Review: You can DIY at Southfield’s Daebak Korean BBQ

Saucy combo.
Tom Perkins
Saucy combo.

A big part of the fun at Daebak is that it's a cook-your-own, cook-as-you-go, share-all-the-dishes way to eat. I suppose a couple could order their meats separately and draw an imaginary line down the center of the in-table grill, each using half, but they would be silly. Better to let everyone taste some of everything, which is how the rest of the menu is set up, too.

The fact that the big heaps of meat can't all be grilled at once slows the meal down, and it's entertaining to cook your own, since the chore is far from onerous.

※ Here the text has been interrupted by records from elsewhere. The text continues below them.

Simulation summary

We ran MACE-MPA-0 (machine-learned potential) on Ba$_{2}$TlSbO$_{6}$ (P4/mmm) and found that its formation enthalpy is -1.97 eV/atom.

When Pb$_{5}$CdSn$_{2}$S$_{8}$ (Cm) is calculated with PET-OMat-S (machine-learned potential), the formation enthalpy is -0.51 eV/atom.

We ran HSE06 on Pb$_{5}$Se$_{5}$Te (C2/m) (remark: doubtful: it includes the strain energy of another functional's geometry) and found that its formation enthalpy is -0.37 eV/atom.

We ran r2SCAN-L on Sc4AlC2Pb (P-6m2) and found that its formation enthalpy is -0.64 eV/atom.

When monoclinic CoNiC2 (cobalt nickel carbide) (Pm, monoclinic) is calculated with PBEsol, the formation enthalpy is 0.54 eV/atom.

When Ti2Co2Al (Immm) is calculated with PBEsol, the formation enthalpy is -0.46 eV/atom.

When Hg$_{5}$MgSe$_{5}$Te (Pmm2) is calculated with PET-OMAD-S (machine-learned potential), the formation enthalpy is -0.32 eV/atom.

When WBO$_{4}$ (I-4) is calculated with r2SCAN, the formation enthalpy is -2.04 eV/atom.

We ran MACE-MPA-0 (machine-learned potential) on LaY2RhPd2Sn3 (Amm2) and found that its formation enthalpy is -0.95 eV/atom.

We ran r2SCAN+rVV10 on VMo$_{2}$NbS$_{8}$ (P2/m) (remark: doubtful: it includes the strain energy of another functional's geometry) and found that its formation enthalpy is -0.86 eV/atom.

When Pt3Ge (P63/mmc) is calculated with vdW-DF-cx (remark: doubtful: it includes the strain energy of another functional's geometry), the formation enthalpy is -0.14 eV/atom.

We ran LDA on Hf$_{2}$TaSe$_{6}$ (R-3) (remark: doubtful: it includes the strain energy of another functional's geometry) and found that its formation enthalpy is -1.12 eV/atom.

When TaNbMoS$_{6}$ (Cm) is calculated with PET-MAD-S 1.6 (machine-learned potential) (remark: doubtful: it includes the strain energy of another functional's geometry), the formation enthalpy is -1.09 eV/atom.

When BaMoF6 (R-3) is calculated with MS-B86bl (remark: doubtful: it includes the strain energy of another functional's geometry), the formation enthalpy is -2.88 eV/atom.

When Sc$_{5}$Hf$_{3}$O$_{8}$ (R-3m) is calculated with r2SCAN+rVV10 (remark: doubtful: it includes the strain energy of another functional's geometry), the formation enthalpy is -2.86 eV/atom.

When Zr$_{2}$ScRh$_{3}$ (Immm) is calculated with r2SCAN, the formation enthalpy is -0.92 eV/atom.

We ran HSE06 on Pb2BO3Br (P321) and found that its formation enthalpy is -1.72 eV/atom.

We ran rMS-RPBEl on lutetium bismuthide (LuBi) (Pm-3m) and found that its formation enthalpy is -0.51 eV/atom.

We ran LDA on CdZn2Te3 (P3m1) (remark: doubtful: it includes the strain energy of another functional's geometry) and found that its formation enthalpy is -0.36 eV/atom.

When Zn$_{2}$SnSiP$_{4}$ (I-4) is calculated with r2SCAN, the formation enthalpy is -0.33 eV/atom.

We ran rSCAN on LiAgIn$_{2}$Sn$_{2}$Se$_{8}$ (Imm2) (remark: doubtful: it includes the strain energy of another functional's geometry) and found that its formation enthalpy is -0.62 eV/atom.

We ran PBEsol on La$_{3}$Ru$_{2}$Sn$_{3}$ (C2/m) and found that its formation enthalpy is -0.63 eV/atom.

We ran r2SCAN+D3(BJ) on CaAl$_{2}$SnO$_{6}$ (P-3m1) and found that its formation enthalpy is -2.73 eV/atom.

When Be$_{2}$CdZn$_{2}$Se$_{5}$ (I-4m2) is calculated with LAK (remark: doubtful: it includes the strain energy of another functional's geometry), the formation enthalpy is -0.81 eV/atom.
{"formula": "CaMn2O4", "sg": "Pbcm, #57", "xc": "HSE06 hybrid DFT", "lattice parameter a [Å]": 3.173, "b [Å]": 9.990, "c-axis lattice parameter [Å]": 9.657, "lab value": "a = 3.155, b = 9.988, c = 9.677 Å (293 K, diffraction, on the paper's own axes)"}
{"formula": "ytterbium phosphate (YbPO4)", "sg": "I41/amd, #141", "xc": "PBE+D3", "lattice parameter a [Å]": 6.866, "c-axis lattice parameter [Å]": 6.027, "lab value": "a = 6.816, c = 5.966 Å (tetragonal)"}
{"formula": "neodymium orthoferrite perovskite", "xc": "optB88-vdW", "lattice parameter a [Å]": 5.667, "b [Å]": 7.771, "c-axis lattice parameter [Å]": 5.446, "lab value": "a = 5.578, b = 7.764, c = 5.455 Å (295 K, powder XRD, on the paper's own axes)"}
{"formula": "rhodium (Rh)", "sg": "Fm-3m, #225", "xc": "vdW-DF2", "lattice parameter a [Å]": 3.947, "lab value": "a = 3.8 Å (fcc, 298 K)"}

At the r²SCAN+rVV10 level, a neutral C atom on Si's site in clean Si(001)-2×1, strained by −3.0% in its plane (slab area 2.22 nm² per cell) (remark: its k-points omit Γ, so the gap may be too wide) shows a highest occupied level of the slab (with C in the third atomic layer (between the dimer rows), relative to vacuum) of -5.29 eV, a lowest unoccupied level of the slab (with C in the third atomic layer (between the dimer rows), relative to vacuum) of -4.61 eV, a highest occupied level of the slab (with C in the fourth atomic layer (between the dimer rows), relative to vacuum) of -5.29 eV and a lowest unoccupied level of the slab (with C in the fourth atomic layer (between the dimer rows), relative to vacuum) of -4.62 eV.
According to PBE0-D3(BJ), the gas-phase reaction VCl3(NEt2) → VCl3 + NEt2 has a V-N distance to the leaving ligand in the reactant of 1.782 Å, a total Wiberg-Mayer bond order to the leaving ligand of 1.25, a relaxed force constant of the bond that breaks of 382 N/m, a Bader charge on the leaving ligand in the reactant of -0.18 e and an electronic dissociation energy to unrelaxed fragments of 309 kJ/mol.
According to ωB97X-D3(BJ), gaseous GaF3(NCMe)⁺ (doublet, cation of: (acetonitrile)trifluorogallium) has a zero-point energy of 1.452 eV.
At the PBEsol level, tetragonal (P42/nmc) HfO2 with Y on 3.12% of the cation sites and Nb on 3.12% of the cation sites (stress-free, one quasi-random Hf30YNbO64 cell) (remark: not checked against measurements) shows a mean optical permittivity of 5.21.
According to PBEsol ΔSCF on r²SCAN+rVV10 geometries, a surface Si atom (bonded to 4 Co and 2 Si, and to Zr of the adsorbate; 1.5 Å below the adsorbate-free surface's top heavy atom) beside reacted ZrCl4 (split into Cl3Zr (on Co and Si) and Cl (on Co and Si)) on bare CoSi2(111), ending in a Si-Co-Si trilayer (coverage 0.91 per nm²) (remark: its lab check passed, but had no case like this; other products may be lower) has a core-level Si 2p3/2 binding energy (from the Fermi level, calibrated to one measured line) of 99.52 eV and a core-level Si 2p3/2 binding-energy shift (relative to the substrate's own line) of -0.05 eV.
According to rev-vdW-DF2, Ta(NH$_2$)F$_2$* → Ta(NH$_2$)F* + F* on the N-terminated ε-TaN(10$\bar{1}$1) surface has a Ta-F distance in the transition state (breaking bond) of 3.00 Å, a magnitude of the transition state's imaginary frequency (rigid slab) of 96 cm-1, a net Bader charge on the adsorbate in the transition state of -0.06 e and a zero-point correction to the forward barrier of -0.02 eV.
According to r²SCAN+rVV10, an antipolar Pbca HfO$_2$ (001) slab in vacuum (6 cation layers) (indexed in a 10.0 × 5.2 × 5.0 Å basis, double-sided HF adsorption, 2 per side per 52 Å² cell) (remark: not checked against measurements; sensitive to the arrangement of H; the k-mesh can miss a band edge) has an ionisation energy (mean of both faces) of 8.00 eV, an electron affinity (mean of both faces) of 3.40 eV and a calculated band gap (counting any surface states) of 4.59 eV.
At the ωB97M-V/C-PCM//B3LYP-D4 level, the Si-H cleavage reaction between F⁻(aq) and the Si(GeH$_3$)$_2$F-H cluster model of SiGe (explicit solvation by 3 further H2O, 1 mol dm⁻³ etchant, by an associative mechanism) (remark: this method missed its lab check) shows a Gibbs energy barrier at 25 °C (largest rise from the reactants or any minimum reached first) of 98.3 kJ/mol and a log10 of the Eyring rate per bond in s⁻¹ (25 °C, 1 mol/L of etchant) of -4.4.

{"compound": "gallium phosphide GaP", "space_group": "P6₃/mmc, No. 194", "system": "at 1.5 GPa", "lab value": "GaP (F-43m) at ambient pressure: band gap 2.26 eV (approximate)", "method": "LDA", "calculated band gap [eV]": 0.00}
{"compound": "iron arsenide FeAs", "space_group": "Pnma, No. 62", "system": "in the unit cell of FeP", "method": "vdW-DF-cx", "net magnetization [μ_B/atom]": 0.00}
{"compound": "Zn₂CdS₂Se", "space_group": "P3m1, No. 156", "system": "(0001)-plane biaxial strain: -2.4%", "method": "PBEsol", "CBM effective mass [mₑ]": 0.11}
{"compound": "In2PSb", "space_group": "R3m", "method": "PET-OMat-S (machine-learned potential)", "remark": "without LO-TO splitting", "highest-frequency Γ mode without LO–TO splitting [1/cm]": 277}
{"compound": "ordered Hg₀.₂Zn₀.₈S", "space_group": "R3m, No. 160", "system": "strained +1.2% in shear between [0001] and [112̄0]", "method": "PET-MAD-S 1.6 (machine-learned potential)", "E_strain [meV/atom]": 0.212, "shear component of the stress tensor [GPa]": 0.278}
{"compound": "PdNiV", "space_group": "P4/nmm", "method": "r2SCAN", "net magnetization [μ_B/atom]": 0.49}
{"compound": "silver bismuth antimonide Ag₅Bi₃Sb₄", "space_group": "Pmm2, No. 25", "method": "PBE", "calculated band gap [eV]": 0.00}
{"compound": "Mo2SSe2Te", "space_group": "P3m1", "system": "+0.5% biaxial strain in the (0001) plane", "method": "LDA", "CBM effective mass [mₑ]": 0.67}
{"compound": "Ge9Si", "space_group": "I-4m2", "system": "+3.6% shear strain between [001] and [100]", "method": "PBEsol", "E_strain [meV/atom]": 5.503, "shear component of the stress tensor [GPa]": 2.162}
{"compound": "tantalum vanadium oxide TaVO₅", "space_group": "P2/m, No. 10", "method": "PBEsol", "crystallographic density Dx [g/cm^3]": 5.931, "average distance from each atom to its closest neighbor [Å]": 1.825, "cell length a [Å]": 3.823, "unit cell dimension b [Å]": 3.659, "c-axis length [Å]": 12.51, "β (conventional cell) [degrees]": 93.60}
{"compound": "platinum nickel germanide PtNiGe₃", "space_group": "P3m1, No. 156", "method": "r2SCAN", "remark": "doubtful: it includes the strain energy of another functional's geometry", "formation energy from the elements [eV per atom]": -0.09}
{"compound": "SnGeCS", "space_group": "R3m, No. 160", "system": "at 16 GPa", "method": "PBEsol", "mean atomic volume [Å^3/atom]": 15.8}
{"compound": "chromium antimonide CrSb", "space_group": "P6₃/mmc, No. 194", "system": "at 10 GPa", "lab value": "CrSb (P63/mmc) at ambient pressure: band gap 0 eV (metallic, no gap)", "method": "PBE", "calculated band gap [eV]": 0.00}
{"compound": "titanium platinum telluride TiPtTe₄", "space_group": "P2/m, No. 10", "method": "LDA", "net magnetization [μ_B/atom]": 0.00}
{"compound": "BaAl2ZrO6", "space_group": "R32", "method": "SevenNet-l3i5 (machine-learned potential)", "remark": "without LO-TO splitting", "highest-frequency Γ mode without LO–TO splitting [1/cm]": 720}
{"compound": "L10 PtFe", "system": "(001)-plane biaxial strain: +1.6%", "lab value": "PtFe (P4/mmm): ordered moment 2.8 μB (for Fe, by neutron diffraction, on a bulk sample)", "method": "WC", "DOS within ~0.2 eV of EF [states/eV per atom]": 0.684, "⟨vF⟩ [10⁵ m/s]": 4.724, "near-EF spin polarization [%]": -40.97, "largest local spin magnetic moment μ_spin [μB]": 2.867, "mean in-plane normal stress in the tension-positive convention [GPa]": 4.811}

Daebak is all barbecue all the time. Every table is outfitted with a stainless steel grill in the middle and an elegant, silent exhaust fan that hangs down, tube-like and unobtrusive, from above. Diners are brought big piles of raw pork, beef, or chicken, a pair of the world's sharpest scissors, and some tongs. They can get a demo from an attentive server or dive right in.

Each order comes with three dipping sauces, a simple salad with a world-class sesame-oil dressing and six cold sides. If you order a combination platter, you'll get a dish of steamed eggs and a bowl of soup as well.

Daebak is one of three Korean restaurants in Southfield's New Seoul Plaza, owned by Sarah Yi. The others are Jinji, with a broader menu, and Myomee, for coffee and dessert.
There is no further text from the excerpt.